Some perceive the loss of a loved one as a tragedy. However, I believe that a life lived, no matter how short, is an accomplishment. Living takes courage, and there’s no guarantee that our lives will reach fulfillment; we’re only assured that Death awaits us. Like Karma, as an inevitable force of nature, Death does not have a deadline. Death is uncertain. We have to love our family and friends today and maintain enough detachment so we’re not taken by surprise if they are gone tomorrow. The loss of a loved one is not a time to mourn, but a time to celebrate their life. Since no one lives eternally, we must not forget the importance of rejoicing in the moments we shared with them and that shedding tears upon their passing is healthy, but crying a river will not bring them back.

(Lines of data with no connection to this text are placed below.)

Calculations on Ti4CuInN2 in P-6m2 with r²SCAN yield an absolute value of the nuclear quadrupole coupling constant of indium of 389 MHz, a highest In NQR frequency of 64.9 MHz, an EFG tensor eigenvalue Vzz for N of -0.15 ×10²¹ V/m², an EFG asymmetry (N) of 0.00, an absolute value of the nuclear quadrupole coupling constant of nitrogen of 0.075 MHz and a highest N NQR frequency of 0.056 MHz.
With r²SCAN, we obtain for YRh3Ga2 in P6/mmm an absolute value of the nuclear quadrupole coupling constant of gallium of 34.8 MHz and a highest Ga NQR frequency of 17.4 MHz.
Calculations on barium calcium carbonate in P321 with r²SCAN yield an absolute value of the nuclear quadrupole coupling constant of calcium of 1.20 MHz and a highest Ca NQR frequency of 0.239 MHz.
With r²SCAN, we obtain for NaLi2InCl6 in R3 an absolute value of the nuclear quadrupole coupling constant of indium of 1.73 MHz and a highest In NQR frequency of 0.288 MHz.
Calculations on MgZrPt in Pnma with r²SCAN yield an absolute value of the nuclear quadrupole coupling constant of zirconium of 23.3 MHz and a highest Zr NQR frequency of 7.00 MHz.
Calculations on Sr2NiGa7 in P-4m2 with r²SCAN yield an absolute value of the nuclear quadrupole coupling constant of nickel of 3.39 MHz and a highest Ni NQR frequency of 1.70 MHz.
Calculations on Sr2CaAu4Zn3 in P-4m2 with r²SCAN yield an absolute value of the nuclear quadrupole coupling constant of calcium of 1.42 MHz and a highest Ca NQR frequency of 0.305 MHz.
With r²SCAN, we obtain for Sc4InGeC2 in P-6m2 an absolute value of the nuclear quadrupole coupling constant of germanium of 128 MHz, a highest Ge NQR frequency of 21.3 MHz, an EFG tensor eigenvalue Vzz for C of 0.47 ×10²¹ V/m² and an EFG asymmetry (C) of 0.00.
Calculations on CaZn10In in Pmmm with r²SCAN yield an absolute value of the nuclear quadrupole coupling constant of indium of 127 MHz and a highest In NQR frequency of 20.4 MHz.
Calculations on Ba2In3Bi2 in C2/m with r2SCAN+rVV10 yield an absolute value of the nuclear quadrupole coupling constant of bismuth of 499 MHz and a highest Bi NQR frequency of 80.9 MHz.
With r²SCAN, we obtain for Ir2ZnGe in P4/mmm an absolute value of the nuclear quadrupole coupling constant of germanium of 6.64 MHz and a highest Ge NQR frequency of 1.11 MHz.
With r²SCAN, we obtain for TiCrAs in Pnma an absolute value of the nuclear quadrupole coupling constant of chromium of 7.76 MHz, a highest Cr NQR frequency of 3.94 MHz, an EFG tensor eigenvalue Vzz for As of -2.24 ×10²¹ V/m², an EFG asymmetry (As) of 0.66, an absolute value of the nuclear quadrupole coupling constant of arsenic of 16.8 MHz and a highest As NQR frequency of 9.01 MHz.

We seem to have little understanding of a person’s worth when they’re alive. We commodify what they owned in life, marvel at their accomplishments, and reminisce about the pleasant times, but we rarely tell them all we want to say when they’re alive, so we end up writing a eulogy they’ll never hear. We’ll start to miss their quirks that once annoyed us. We’ll think of them when we pass by their favorite restaurant. We’ll play a song that matches the emotions in our heart when we think about them. We’ll even sometimes pretend they’re still alive after watching a video of them, but they’re gone . . .
We may never know what more they could have done with their life, but one thing is certain: because of Death, they can’t be hurt anymore. There’s no more suffering. There’s no more struggle. There’s no more pain. Everything is quiet.
All we can do now is keep some mementos of this person for memories.